Even if City sign Torres, Kaka and Messi, whether or not they would lead them to the title is a moot point, and Chelsea, Liverpool and Manchester United will also add to their already imperious outfits, so this could be money for nothing. Arsenal, the most vulnerable of the four, have plenty of youngsters coming through, and have money to buy the players they need, with the likely caveat of Champions League football to make any young star think twice before doing a Robinho and following the pound signs over trophies and glory.
How come, one may ask, is the task facing City and Villa different from Chelsea’s five years ago? Well, because when Abramovich made “Chelski”, he inherited a strong team already in the Champions League, with three of England’s best players, and then added a few needed magical elements – flying wingers, solid midfield grafters, a trophy-laden, less jumpy manager – to gatecrash the Arsenal-Man Utd duopoly of the previous 10 years. Yet that was when his was the only oversized yacht moored in the Premiership, and his starting point was wedged in the door of the élite, not on the outside looking in.
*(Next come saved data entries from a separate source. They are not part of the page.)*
tetragonal HfTi4O10(1 1 0) slab in P-421m by r2SCAN → adsorption energy of whole CH4 in r2SCAN -0.37 eV
tetragonal ScTaIr2SnTe(1 1 2) slab in P-4m2 by r2SCAN → adsorption energy of whole CH4 in r2SCAN -0.29 eV
monoclinic ScMgHf14C8N8(0 1 0) slab in Pm by r2SCAN → adsorption energy of whole CH4 in r2SCAN -0.15 eV
Ta4FeSi in P4/mcc, (211) surface by r2SCAN → adsorption energy of whole CH4 in r2SCAN -0.37 eV
orthorhombic Pd2Th5O12(0 0 1) slab in Cmmm by r2SCAN → adsorption energy of whole CH4 in r2SCAN -0.09 eV
HfNiSi in Pnma, (101) surface by r2SCAN → adsorption energy of whole CH4 in r2SCAN -0.30 eV
tetragonal CrTaO4(1 1 0) slab in P-421m by r2SCAN → adsorption energy of whole CH4 in r2SCAN -0.33 eV
orthorhombic Ba3ZrTi2N6(0 0 1) slab in Pmmn by r2SCAN → adsorption energy of whole CH4 in r2SCAN -0.12 eV
orthorhombic Sr2Ge(1 1 1) slab in Pnma by r2SCAN → adsorption energy of whole CH4 in r2SCAN -0.17 eV
HfW2O6 in P21/c, (11-1) surface by r2SCAN → adsorption energy of whole CH4 in r2SCAN -0.58 eV
orthorhombic MgSiN2 in Pna21, (010) surface by r2SCAN → adsorption energy of whole CH4 in r2SCAN -0.20 eV
tetragonal ScCo2B2(0 0 1) slab in I4/mmm by r2SCAN → adsorption energy of whole CH4 in r2SCAN -0.25 eV
monoclinic Mg2Ti7O15(0 0 1) slab in P21/m by r2SCAN → adsorption energy of whole CH4 in r2SCAN -0.14 eV
cubic Zn2Ti3O8(1 0 0) slab in P4332 by r2SCAN → adsorption energy of whole CH4 in r2SCAN -0.17 eV
orthorhombic Y3Zr2InSn2(1 0 0) slab in Cmcm by r2SCAN → adsorption energy of whole CH4 in r2SCAN -0.24 eV
orthorhombic CdSc2O4(1 3 0) slab in Cmcm by r2SCAN → adsorption energy of whole CH4 in r2SCAN -0.16 eV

City, Villa, Everton, Hull, whoever – it’s a much tougher proposition now.
The problem has been made worse by the Champions League, which has given the top clubs such a huge financial advantage over the others that the Premiership has become a trophy for the few lucky to be at the top of the table when the money came pouring in. This allows these clubs to buy the best players and scout the best prospects, which further buttresses their nigh-on unassailable position at the helm.
There is also absolutely no point looking at other European leagues. I’ve read various newspaper columnists note how Spain has seen Atlético Madrid, Villareal, Sevilla, Celta Vigo, Valencia, Deportivo La Coruña and Osasuna all qualify for the Champions League alongside Barcelona and Real Madrid, and see this as evidence to prove Champions League money does not equate to stifling national competition; some point to Hoffenheim’s current success in their first season in the Bundesliga, or Napoli and Udinese’s good efforts at the summit of Serie A as further empirical data supporting this. Well, Udinese and Napoli both lost on Sunday, leaving the two Milans and Juventus atop once again, and Barça and Real have won the league all but three times since 1996/97, so they are hardly being thrown off their perch Liverpool-style.
The Premier League has been dominated from the onset by big money, and the biggest teams have so many advantages, such as loaning out their young players to lesser clubs, or a more sophisticated (one could say rapacious, if you look at how Fabregas ended up at Arsenal, or Chelsea’s behaviour) scouting system, in addition to more money, trophies and quality players, that make it harder to break through.
Despite all this, though, it still is possible to see change coming. Villa have an excellent academy, churning out talents such as Agbonlahor, Barry, Cahill, Ridgewell and the Moore brothers in recent years. So do City (see Richards, Sturridge and Ireland) and Everton (Osman, Anichebe, Rooney). City’s finances surely will change the face of the league in the next few seasons. A bit of luck, perhaps a stellar signing, maybe another obscenely wealthy owner joining the league – it won’t stay this way forever, change could come soon. But even with that win at the Emirates, with Young flying, Laursen dominating and Agbonlahor scintillating, it still looks a monumental struggle to stay in touch, let alone overtake, Arsenal or their cohorts in their feudal football élite. At least for now.